# Task set
A: According to the VMware Form 8-K, on what date did VMware, Inc. enter into the merger agreement to acquire Nicira, Inc.?
B: List the four kinds of communications or material, each with its rule, that appear in the VMware Form 8-K after the sentence beginning "Check the appropriate box below".

UNITED STATES
SECURITIES AND EXCHANGE COMMISSION
Washington, D.C. 20549
FORM 8-K
CURRENT REPORT
PURSUANT TO SECTION 13 OR 15(d) OF THE
SECURITIES EXCHANGE ACT OF 1934
Date of report (Date of earliest event reported): July 17, 2012
VMWARE, INC.
(Exact name of registrant as specified in its charter)
Delaware | 001-33622 | 94-3292913 | ||
(State or Other Jurisdiction of Incorporation) |
(Commission File Number) |
(IRS Employer Identification Number) |
3401 Hillview Avenue, Palo Alto, CA | 94304 | |||
(Address of Principal Executive Offices) | (Zip code) |
Registrants telephone number, including area code: (650) 427-5000
N/A
(Former Name or Former Address, if changed since last report)
Check the appropriate box below if the Form 8-K filing is intended to simultaneously satisfy the filing obligation of the registrant under any of the following provisions (see General Instruction A.2. below):
¨ | Written communications pursuant to Rule 425 under the Securities Act (17 CFR 230.425) |
¨ | Soliciting material pursuant to Rule 14a-12 under the Exchange Act (17 CFR 240.14a-12) |
¨ | Pre-commencement communications pursuant to Rule 14d-2(b) under the Exchange Act (17 CFR 240.14d-2(b)) |
¨ | Pre-commencement communications pursuant to Rule 13e-4(c) under the Exchange Act (17 CFR 240.13e-4(c)) |
Item 1.01 | Entry into a Material Definitive Agreement |
On July 21, 2012, VMware, Inc. entered into an Agreement and Plan of Merger, or the merger agreement, to acquire Nicira, Inc.
Under the terms of the merger agreement, each share of Nicira capital stock outstanding at the completion of the merger will be converted into a right to receive a cash payment, which will be determined by dividing the total merger consideration (described below) by the total number of shares of Nicira capital stock outstanding at the completion of the merger (calculated on a fully-diluted basis).
Vested options will be converted into a right to receive a cash payment. In addition, VMware will assume all unvested Nicira stock options, restricted stock and restricted stock units outstanding at the completion of the merger. These assumed equity awards will be converted into VMware equity awards based on an exchange ratio derived from the per share merger consideration payable to holders of Nicira capital stock and the ten-day trading average of VMwares Class A common stock prior to the completion of the merger.

# Provided data
averaged over the electrons' energies at 300 K, with the atoms at rest, and is summed over 42 inequivalent k-points in r²SCAN, on a fixed mesh of 10×8. With G₁ and G₂ the perfect crystals' ballistic conductances, the specific resistance is 1/G − (1/G₁ + 1/G₂)/2, a formula that takes the arriving electrons' directions to be randomised. 1 fΩ m² is 10⁻¹⁵ Ω m². The junction is one boundary of the periodic cell, cut midway to the next on each side, and not relaxed again. The program's second, refined self-consistent run was left out.", "structure_found_by": "The clean boundary is the lowest that r²SCAN relaxed after a search on learned potentials. The learned potential PET-MAD relaxed one C atom in each of 199 of the boundary's holes, which gave 95 unlike sites that lie within 4 Å of its plane and beside a disturbed atom. This series takes that potential's three lowest, and others spread evenly over its ranks. This one was number 13 from the lowest, and r²SCAN relaxed it, with no annealing. The guests repeat with the cell.", "tests": "For three lone O and C atoms at such boundaries in Ru and Cu, finer meshes at the boundary changed the segregation energy by at most 0.025 eV (2.5%). A finer sum over k-points, with 15 Å of each crystal in place of 11, changed the added resistance by at most 3% of itself. The size and the mesh of the bulk's cell weren't tested, nor were thicker grains with a guest. Without one, grains about 1.7 times as thick changed the resistance by 7% in MoSi2, by 4% in Cu and by under 2% in seven other conductors. On 15 ordered grain boundaries in 11 conductors, 25 Å of each crystal in the slab changed the resistance by at most 0.5%. We also tested leaving out the program's second, refined self-consistent run. After a Gaussian smearing of 0.1 eV, that changed the resistance by about 1% at most in 15 boundaries of elemental metals, but by 5.5% in copper's coherent twin, which reflects only 3%, and by up to 10% in compounds. With Fermi–Dirac occupations at 300 K and k-points that span 57 Å, it changed by at most 2.5% in 18 small boundaries of six compounds, which include that worst one. As a second code, SIESTA with TBtrans repeated 14 of our smaller general boundaries and faults in PBEsol, on the same structures and by the same formula. Of those, 4 had guests, and all were drawn at random. It hadn't finished 7 more. Our DFT code's whole resistance differed from SIESTA's by a median 1.0%, and by at most 19%.", "lab_check": "We found no usable measurement of what a known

# Your responses
A: July 21, 2012.

B:
- Written communications pursuant to Rule 425 under the Securities Act
- Soliciting material pursuant to Rule 14a-12 under the Exchange Act
- Pre-commencement communications pursuant to Rule 14d-2(b) under the Exchange Act
- Pre-commencement communications pursuant to Rule 13e-4(c) under the Exchange Act